Elizabeth Hutchinson presented at the Indigenous Arts in Transition Seminar on Wednesday, October 21, 2015, from 6 to 7:30 pm. Her talk was entitled “Messages Across Time: Inupiaq Drawings from the 1890s.”

Dr. Hutchinson’s talk at Bard Graduate Center derived from an exhibition at Columbia University mounted with graduate students featuring drawings by Inupiaq artists working closely with missionaries. The talk focused on a set of ten drawings made by Inupiaq students at a U.S. Indian school in Wales, Alaska in the 1890s that depict the Messenger Feast, a ceremonial that remains important in northwestern Alaska today. In Spring 2014, graduate students at Columbia University conducted research on the community of Wales and the dance festival that is depicted in the drawings, contributing the information to an exhibition of the drawings that opened on campus and online in September. Dr. Hutchinson’s presentation provided an analysis of the works and a reflection on the significance of displaying them in a space so far removed from the time and place of their creation. As she argues, the drawings, which are part of Columbia’s Bush Collection of Religion and Culture, are implicated in a long history of the University’s problematic but meaningful engagement with material culture as the site of scholarly inquiry and transcultural intellectual exchange.

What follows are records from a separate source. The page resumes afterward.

Computed values

cubic CoMg in #227, neutral Co_i defect, 24-atom supercell | EV93 | density of states within about 0.4 eV of the Fermi level: 0.957 states/eV per atom | spin polarisation near the Fermi level: -55.92 % | net spin moment of the cell: 16.12 μB | largest spin moment on one atom: 1.670 μB
rhombohedral CuNi2IrSc4 in #166 | LDA | density of states within about 0.4 eV of the Fermi level: 0.632 states/eV per atom
trigonal NbZr2Hf2S10 in #164, neutral V_Hf defect, 45-atom supercell | r2SCAN-L (remark: doubtful: the cells may differ in a second way, such as a distortion that only some of them made, so their differences needn't come from the stated change) | density of states within about 0.4 eV of the Fermi level: 0.135 states/eV per atom
cubic AlRu2Nb in #225, Cr_Al defect, 1 out of 8 | BEEF-vdW | density of states within about 0.4 eV of the Fermi level: 0.248 states/eV per atom | spin polarisation near the Fermi level: 41.81 % | net spin moment of the cell: 2.547 μB | largest spin moment on one atom: 2.436 μB
cubic MoNb in #221 | TPSS | density of states within about 0.4 eV of the Fermi level: 0.694 states/eV per atom
monoclinic Ni5Ag4 in #12 | r2SCAN | density of states within about 0.4 eV of the Fermi level: 0.868 states/eV per atom | spin polarisation near the Fermi level: -62.54 % | largest spin moment on one atom: 0.680 μB
orthorhombic Pt3Ti5 in #65, neutral V_Pt defect (next to 4 Pt and 8 Ti), 32-atom supercell | r2SCAN+SOC | density of states within about 0.4 eV of the Fermi level: 1.236 states/eV per atom
alpha-Ti3C2Si, Ba_Ti defect (6-fold site), 1 out of 24 | HSE06 | density of states within about 0.4 eV of the Fermi level: 0.262 states/eV per atom
Cu2GeS3 in Imm2, Si substituting for Cu, 25% Si | PBEsol | density of states within about 0.4 eV of the Fermi level: 0.284 states/eV per atom
tetragonal Mn2Ti3Hf in #123 | BEEF-vdW | density of states within about 0.4 eV of the Fermi level: 1.299 states/eV per atom
ZnNbF6 in R-3 | vdW-DF-C09 (remark: doubtful: the average over energy may be far from the value at the Fermi level itself, and can even change the other way) | density of states within about 0.4 eV of the Fermi level: 0.981 states/eV per atom
MgAg5Bi2Se8 in P1, close pair | LDA | density of states within about 0.4 eV of the Fermi level: 0.520 states/eV per atom
hexagonal Bi2GaZr6 in #189, neutral Zr_Bi defect, 27-atom supercell | r2SCAN+SOC | density of states within about 0.4 eV of the Fermi level: 0.660 states/eV per atom
tetragonal AlHf2 in #140 | r2SCAN+SOC | density of states within about 0.4 eV of the Fermi level: 0.962 states/eV per atom
tetragonal Hf3Si2 in #127, Pd_Si defect, doped with 4.17% palladium | LDA | density of states within about 0.4 eV of the Fermi level: 0.692 states/eV per atom
tetragonal MoW6Nb in #123, Ta_Nb defect, 1 out of 4 | vdW-DF2 | density of states within about 0.4 eV of the Fermi level: 0.447 states/eV per atom
cubic GaAl3Mn4Ir4Fe4 in #215 | HSE06 | density of states within about 0.4 eV of the Fermi level: 0.438 states/eV per atom | spin polarisation near the Fermi level: -25.77 % | largest spin moment on one atom: 4.114 μB
SnGe7 in Pm | LDA | density of states within about 0.4 eV of the Fermi level: 0.076 states/eV per atom
orthorhombic CoRu5MoW in #38, Pd_Co defect, 1 out of 4 | r2SCAN | density of states within about 0.4 eV of the Fermi level: 0.807 states/eV per atom
monoclinic BiPdMg4 in #15 | PBEsol | density of states within about 0.4 eV of the Fermi level: 0.343 states/eV per atom
tetragonal Sn3Y4La2O2 in #139 | r2SCAN | density of states within about 0.4 eV of the Fermi level: 0.523 states/eV per atom
D019 WIr3 in P63/mmc, Fe substituting for Ir, 1 in 18 | HSE06 | density of states within about 0.4 eV of the Fermi level: 0.391 states/eV per atom | spin polarisation near the Fermi level: 0.87 % | net spin moment of the cell: 1.649 μB | largest spin moment on one atom: 2.960 μB
tetragonal Pd4Sr2P3Sb in #115 | HISS | density of states within about 0.4 eV of the Fermi level: 0.370 states/eV per atom
trigonal GaMn8Zr3 in #156 | PBEsol (remark: doubtful) | density of states within about 0.4 eV of the Fermi level: 1.199 states/eV per atom | spin polarisation near the Fermi level: 3.02 % | largest spin moment on one atom: 0.827 μB
rhombohedral NbTi2CrN4 in #160, neutral N_i defect, 32-atom supercell | r2SCAN+rVV10 | density of states within about 0.4 eV of the Fermi level: 0.354 states/eV per atom | spin polarisation near the Fermi level: 10.06 % | largest spin moment on one atom: 2.343 μB
tetragonal GaCoMo in #107, neutral V_Ga defect, 27-atom supercell | r2SCAN | density of states within about 0.4 eV of the Fermi level: 0.658 states/eV per atom | spin polarisation near the Fermi level: -8.09 % | largest spin moment on one atom: 1.146 μB
orthorhombic NbVO4 in #51 | PBEsol (remark: doubtful: the moment doesn't fit the electron count, so bands are partly filled on this k-mesh) | density of states within about 0.4 eV of the Fermi level: 0.336 states/eV per atom | spin polarisation near the Fermi level: 65.59 % | largest spin moment on one atom: 1.244 μB
orthorhombic IrNb in #51, Ti_Nb defect (site 2 of 2), 1 out of 12 | r2SCAN | density of states within about 0.4 eV of the Fermi level: 0.817 states/eV per atom
In2Ga2PSb3 in R-3m, neutral Ga-on-Sb antisite (next to 6 Ga), 32-atom cell | LDA | density of states within about 0.4 eV of the Fermi level: 0.469 states/eV per atom
Ni3Cu2Ga in Cmmm | r2SCAN+rVV10 | density of states within about 0.4 eV of the Fermi level: 0.649 states/eV per atom
orthorhombic Sn4Cu3MgCa2 in #21, Hf_Ca defect, 1 out of 6 | PBEsol | density of states within about 0.4 eV of the Fermi level: 0.338 states/eV per atom
monoclinic Zr6C2NSe3 in #12, P_Se defect (site 1 of 2), 1 out of 9 | PBEsol | density of states within about 0.4 eV of the Fermi level: 0.377 states/eV per atom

Elizabeth Hutchinson is Associate Professor of American Art History and Chair of the First Year Seminar program at Barnard College, Columbia University. She previously taught at the University of New Mexico. Dr. Hutchinson holds a PhD in Art History from Stanford University. She is the author of The Indian Craze: Primitivism, Modernism and Transculturation in American Art, 1890-1915 (Duke University Press, 2009) and numerous articles and essays including, most recently, “Taos and its other Neighbors: intertribal visiting in Taos School painting,” (for the forthcoming BYU/Stark Museum catalog Branding the West), “Osceola’s Calicoes” (in the anthology Global Trade and Visual Arts in Federal New England (University Press of New England, 2014)), “From Pantheon to Indian Gallery: art and sovereignty on the early nineteenth century cultural frontier” (Journal of American Studies, May 2013). She is the recipient of fellowships from, among other places, the ACLS, the NEH, and the Georgia O’Keeffe Museum and has been granted several teaching awards. Dr. Hutchinson is currently working on a variety of projects related to the visual culture of Native American/non-Native cultural exchange in both the Federal period and the 1970s.